On Fri, Oct 9, 2020 at 7:15 PM YiFei Zhu <zhuyifei1999@xxxxxxxxx> wrote:
> Currently the kernel does not provide an infrastructure to translate
> architecture numbers to a human-readable name. Translating syscall
> numbers to syscall names is possible through FTRACE_SYSCALL
> infrastructure but it does not provide support for compat syscalls.
>
> This will create a file for each PID as /proc/pid/seccomp_cache.
> The file will be empty when no seccomp filters are loaded, or be
> in the format of:
> <arch name> <decimal syscall number> <ALLOW | FILTER>
> where ALLOW means the cache is guaranteed to allow the syscall,
> and filter means the cache will pass the syscall to the BPF filter.
>
> For the docker default profile on x86_64 it looks like:
> x86_64 0 ALLOW
> x86_64 1 ALLOW
> x86_64 2 ALLOW
> x86_64 3 ALLOW
> [...]
> x86_64 132 ALLOW
> x86_64 133 ALLOW
> x86_64 134 FILTER
> x86_64 135 FILTER
> x86_64 136 FILTER
> x86_64 137 ALLOW
> x86_64 138 ALLOW
> x86_64 139 FILTER
> x86_64 140 ALLOW
> x86_64 141 ALLOW
> [...]
>
> This file is guarded by CONFIG_SECCOMP_CACHE_DEBUG with a default
> of N because I think certain users of seccomp might not want the
> application to know which syscalls are definitely usable. For
> the same reason, it is also guarded by CAP_SYS_ADMIN.
>
> Suggested-by: Jann Horn <jannh@xxxxxxxxxx>
> Link: https://lore.kernel.org/lkml/CAG48ez3Ofqp4crXGksLmZY6=fGrF_tWyUCg7PBkAetvbbOPeOA@xxxxxxxxxxxxxx/
> Signed-off-by: YiFei Zhu <yifeifz2@xxxxxxxxxxxx>
[...]
> diff --git a/arch/Kconfig b/arch/Kconfig
[...]
> +config SECCOMP_CACHE_DEBUG
> +       bool "Show seccomp filter cache status in /proc/pid/seccomp_cache"
> +       depends on SECCOMP
> +       depends on SECCOMP_FILTER
> +       depends on PROC_FS
> +       help
> +         This is enables /proc/pid/seccomp_cache interface to monitor

nit: s/This is enables/This enables the/

> +         seccomp cache data.
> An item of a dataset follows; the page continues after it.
| crystal | system | functional | remark | result |
|---|---|---|---|---|
| isolated neutral Al–Co atom pair | CM-frame energies, classical scattering off the repulsive wall of the lowest electronic state found | scalar-relativistic CCSD(T) | not checked against measurements; less sure, as one determinant describes the pair poorly | elastic momentum-transfer cross section Qm at 100 eV 2.82 Å²; elastic momentum-transfer cross section Qm at 300 eV 1.69 Å²; elastic momentum-transfer cross section Qm at 1000 eV 0.811 Å²; elastic momentum-transfer cross section Qm at 3000 eV 0.371 Å² |
| normal-density amorphous SiO2 generated by bond switching | reaction Si-O + NH3 → Si-NH2 + H-O of one molecule with one Si-O bond, attack on Si bonded to 4 O, cleaving one 1.64 Å bond to O that bridges 2 Si at 143°, site chosen for low product energy | r2SCAN on r2SCAN+rVV10 geometries | barely checked against measurements; the glass is a bond-switching model; probably about 0.2 eV too low, to judge by coupled cluster on molecules | TS energy (relative to the isolated molecule and bare glass) 0.91 eV; barrier height from the molecule's lowest-energy configuration adjacent to the bond 1.15 eV |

The file format is subject to change. Reading
> +         the file requires CAP_SYS_ADMIN.
> +
> +         This option is for debugging only. Enabling present the risk that

nit: *presents

> +         an adversary may be able to infer the seccomp filter logic.

[...]
> +int proc_pid_seccomp_cache(struct seq_file *m, struct pid_namespace *ns,
> +                          struct pid *pid, struct task_struct *task)
> +{
> +       struct seccomp_filter *f;
> +       unsigned long flags;
> +
> +       /*
> +        * We don't want some sandboxed process know what their seccomp

s/know/to know/

> +        * filters consist of.
> +        */
> +       if (!file_ns_capable(m->file, &init_user_ns, CAP_SYS_ADMIN))
> +               return -EACCES;
> +
> +       if (!lock_task_sighand(task, &flags))
> +               return 0;

maybe return -ESRCH here so that userspace can distinguish between an
exiting process and a process with no filters?

> +       f = READ_ONCE(task->seccomp.filter);
> +       if (!f) {
> +               unlock_task_sighand(task, &flags);
> +               return 0;
> +       }
[...]